▶ WHAT THE EXERCISE ASKS: Could the data below be copied out in full, word for word?

*** GIVEN RECORDS

rev-vdW-DF2 predicts that a neutral N-site vacancy (site 7 of 8) in monoclinic B7 N8 Sc1 (#8) (supercell size: 48 atoms) (remark: doubtful) has a theoretical largest Eg near the Fermi energy of 0.434 eV.
PW91 predicts that a P atom occupying a C lattice site (site 2 of 2) in 4H-SiC (-1% biaxial strain in the (0001) plane, 1/16 doping) has a theoretical largest Eg near the Fermi energy of 0.802 eV and a theoretical E_gap (HOMO-LUMO) of 0.000 eV. In the lab, undoped SiC (4H polytype, P63mc) shows a band gap of 3.26 eV.
PBE+D3(BJ) predicts that a neutral O-site vacancy in α-LiAlO2 (#166) (supercell size: 28 atoms) has a theoretical largest Eg near the Fermi energy of 4.170 eV and a theoretical E_gap (HOMO-LUMO) of 4.170 eV.
GGA-PBE gives a neutral Se-site vacancy in trigonal Pb3 S2 Se1 (#164) (supercell size: 24 atoms) (remark: doubtful: the k-points may have missed a band edge, or a crossing of bands) a theoretical largest Eg near the Fermi energy of 0.313 eV.
HSE06@PBE predicts that ReO3-type WO3 has a theoretical largest Eg near the Fermi energy of 2.133 eV and a theoretical E_gap (HOMO-LUMO) of 2.133 eV. As measured, WO3 (monoclinic, P21/c) has a band gap of 2.8 eV.
HSE06@PBE predicts that a neutral Mg-on-Zn antisite in cubic ordered Mg0.75Zn0.25O (#221) (supercell size: 32 atoms) has a theoretical largest Eg near the Fermi energy of 4.603 eV and a theoretical E_gap (HOMO-LUMO) of 4.603 eV.
GGA-PBE gives Cd substituting for Al in ScAlN2 (C2/m) (under +1% of biaxial strain in the (11-20) plane ({110} on the underlying cubic axes), 25% Cd) a theoretical largest Eg near the Fermi energy of 0.912 eV and a theoretical E_gap (HOMO-LUMO) of 0.000 eV.
GGA-PBEsol gives neutral Li at an interstitial site in γ-MgH2 (supercell size: 24 atoms) a theoretical largest Eg near the Fermi energy of 3.351 eV and a theoretical E_gap (HOMO-LUMO) of 0.000 eV.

According to DFT (PBEsol), CaAuSi (space group Pmma) has an energy of formation of -0.61 eV per atom.

According to DFT (r2SCAN), K2CaSnO4 (space group P2/m) has a mean electron mass of 0.36 electron masses.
DFT results

formula & symmetry & case & functional & remark & result \\
\hline
Nb$_2$Sn$_3$S$_6$Se$_4$ & P1 & vanadium atom occupying a Sn lattice site (next to 4 S and 2 Se), substitution level 1/6 & B3LYP & doubtful: the moment doesn't fit the electron count, so bands are partly filled on this k-mesh & computed HOMO-LUMO energy gap ΔE$_{HL}$ 0.000 eV; total spin magnetic moment of the cell 2 μB; largest atomic spin magnetic moment 1.776 μB \\
Hf$_2$PSe$_2$ & R-3m & 2D sheet, 3-layer stack & r²SCAN+D3(BJ) & - & ⟨d$_{NN}$⟩ 2.630 Å; thickness between the outermost atoms 24.66 Å; mean spacing of neighbouring layers 9.234 Å \\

Crystal; Symmetry; System; lab value; Theory; Cell volume per atom [Å3/atom]
Mo2InC; R3m; -; -; PBEsol; 14
Ag2CdGeTe4; I-42m; -; -; r2SCAN; 32
Cu3Au-type Mn3Ge; -; -2.4% strain applied along the [001] axis; -; r2SCAN; 13
InGa3N4 (indium gallium nitride); Pmm2; at 16 GPa; -; GFN1-xTB (tight binding); 12
intermetallic FeCo4Mn; P6/mmm; -; -; MEAM (force field); 11
Al5As2Sb3; Imm2; -; -; LDA; 26
intermetallic Pt3Zn; Cmmm; -; Pt3Zn (Pm-3m): volume = 14.75 Å³/atom (diffraction); HSE06; 15
A15 Nb3Au; -; under biaxial strain of +1.5% in the (111) plane; unstrained Nb3Au (Pm-3n): volume = 17.56 Å³/atom (diffraction); r2SCAN+SOC; 18
Pb2Sn2SSe3; Pmm2; -; -; PBEsol; 27
InGa5As3Sb3; P3m1; under biaxial strain of +0.8% in the (0001) plane; -; r2SCAN50; 26
TiAl2Si (titanium aluminum silicide); Cmcm; -; -; PBEsol; 15
In4Ni4Bi3Sb (indium nickel bismuth antimonide); P-43m; -; -; PBEsol; 21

DFT results

The removal of one surface atom as SiBr2(g) on initially bare Si(100), with buckled dimers (p(2×2)), after adsorbing 3.4 Br per nm² (1.18 nm² cell) was studied in rev-vdW-DF2//r2SCAN+rVV10 (remark: not checked against measurements; an upper bound), where its removal energy (at the easiest site found, with any ligands taken from the surface) equals 4.87 eV.
The removal of one surface atom as AlCl3(g) on initially bare amorphous Al2O3, after adsorbing 7.2 HCl per nm² (1.11 nm² cell) was studied in HSE06//r2SCAN+rVV10 (remark: not checked against measurements; a rebuilt layer, which a real surface needn't reach; an upper bound; one patch of a glass that a learned potential made), where its removal energy (at the easiest site found, with any ligands taken from the surface) equals 1.53 eV.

******

▶ EXPECTED ANSWER:
rev-vdW-DF2 predicts that a neutral N-site vacancy (site 7 of 8) in monoclinic B7 N8 Sc1 (#8) (supercell size: 48 atoms) (remark: doubtful) has a theoretical largest Eg near the Fermi energy of 0.434 eV.
PW91 predicts that a P atom occupying a C lattice site (site 2 of 2) in 4H-SiC (-1% biaxial strain in the (0001) plane, 1/16 doping) has a theoretical largest Eg near the Fermi energy of 0.802 eV and a theoretical E_gap (HOMO-LUMO) of 0.000 eV. In the lab, undoped SiC (4H polytype, P63mc) shows a band gap of 3.26 eV.
PBE+D3(BJ) predicts that a neutral O-site vacancy in α-LiAlO2 (#166) (supercell size: 28 atoms) has a theoretical largest Eg near the Fermi energy of 4.170 eV and a theoretical E_gap (HOMO-LUMO) of 4.170 eV.
GGA-PBE gives a neutral Se-site vacancy in trigonal Pb3 S2 Se1 (#164) (supercell size: 24 atoms) (remark: doubtful: the k-points may have missed a band edge, or a crossing of bands) a theoretical largest Eg near the Fermi energy of 0.313 eV.
HSE06@PBE predicts that ReO3-type WO3 has a theoretical largest Eg near the Fermi energy of 2.133 eV and a theoretical E_gap (HOMO-LUMO) of 2.133 eV. As measured, WO3 (monoclinic, P21/c) has a band gap of 2.8 eV.
HSE06@PBE predicts that a neutral Mg-on-Zn antisite in cubic ordered Mg0.75Zn0.25O (#221) (supercell size: 32 atoms) has a theoretical largest Eg near the Fermi energy of 4.603 eV and a theoretical E_gap (HOMO-LUMO) of 4.603 eV.
GGA-PBE gives Cd substituting for Al in ScAlN2 (C2/m) (under +1% of biaxial strain in the (11-20) plane ({110} on the underlying cubic axes), 25% Cd) a theoretical largest Eg near the Fermi energy of 0.912 eV and a theoretical E_gap (HOMO-LUMO) of 0.000 eV.
GGA-PBEsol gives neutral Li at an interstitial site in γ-MgH2 (supercell size: 24 atoms) a theoretical largest Eg near the Fermi energy of 3.351 eV and a theoretical E_gap (HOMO-LUMO) of 0.000 eV.

According to DFT (PBEsol), CaAuSi (space group Pmma) has an energy of formation of -0.61 eV per atom.

According to DFT (r2SCAN), K2CaSnO4 (space group P2/m) has a mean electron mass of 0.36 electron masses.
DFT results

formula & symmetry & case & functional & remark & result \\
\hline
Nb$_2$Sn$_3$S$_6$Se$_4$ & P1 & vanadium atom occupying a Sn lattice site (next to 4 S and 2 Se), substitution level 1/6 & B3LYP & doubtful: the moment doesn't fit the electron count, so bands are partly filled on this k-mesh & computed HOMO-LUMO energy gap ΔE$_{HL}$ 0.000 eV; total spin magnetic moment of the cell 2 μB; largest atomic spin magnetic moment 1.776 μB \\
Hf$_2$PSe$_2$ & R-3m & 2D sheet, 3-layer stack & r²SCAN+D3(BJ) & - & ⟨d$_{NN}$⟩ 2.630 Å; thickness between the outermost atoms 24.66 Å; mean spacing of neighbouring layers 9.234 Å \\

Crystal; Symmetry; System; lab value; Theory; Cell volume per atom [Å3/atom]
Mo2InC; R3m; -; -; PBEsol; 14
Ag2CdGeTe4; I-42m; -; -; r2SCAN; 32
Cu3Au-type Mn3Ge; -; -2.4% strain applied along the [001] axis; -; r2SCAN; 13
InGa3N4 (indium gallium nitride); Pmm2; at 16 GPa; -; GFN1-xTB (tight binding); 12
intermetallic FeCo4Mn; P6/mmm; -; -; MEAM (force field); 11
Al5As2Sb3; Imm2; -; -; LDA; 26
intermetallic Pt3Zn; Cmmm; -; Pt3Zn (Pm-3m): volume = 14.75 Å³/atom (diffraction); HSE06; 15
A15 Nb3Au; -; under biaxial strain of +1.5% in the (111) plane; unstrained Nb3Au (Pm-3n): volume = 17.56 Å³/atom (diffraction); r2SCAN+SOC; 18
Pb2Sn2SSe3; Pmm2; -; -; PBEsol; 27
InGa5As3Sb3; P3m1; under biaxial strain of +0.8% in the (0001) plane; -; r2SCAN50; 26
TiAl2Si (titanium aluminum silicide); Cmcm; -; -; PBEsol; 15
In4Ni4Bi3Sb (indium nickel bismuth antimonide); P-43m; -; -; PBEsol; 21

DFT results

The removal of one surface atom as SiBr2(g) on initially bare Si(100), with buckled dimers (p(2×2)), after adsorbing 3.4 Br per nm² (1.18 nm² cell) was studied in rev-vdW-DF2//r2SCAN+rVV10 (remark: not checked against measurements; an upper bound), where its removal energy (at the easiest site found, with any ligands taken from the surface) equals 4.87 eV.
The removal of one surface atom as AlCl3(g) on initially bare amorphous Al2O3, after adsorbing 7.2 HCl per nm² (1.11 nm² cell) was studied in HSE06//r2SCAN+rVV10 (remark: not checked against measurements; a rebuilt layer, which a real surface needn't reach; an upper bound; one patch of a glass that a learned potential made), where its removal energy (at the easiest site found, with any ligands taken from the surface) equals 1.53 eV.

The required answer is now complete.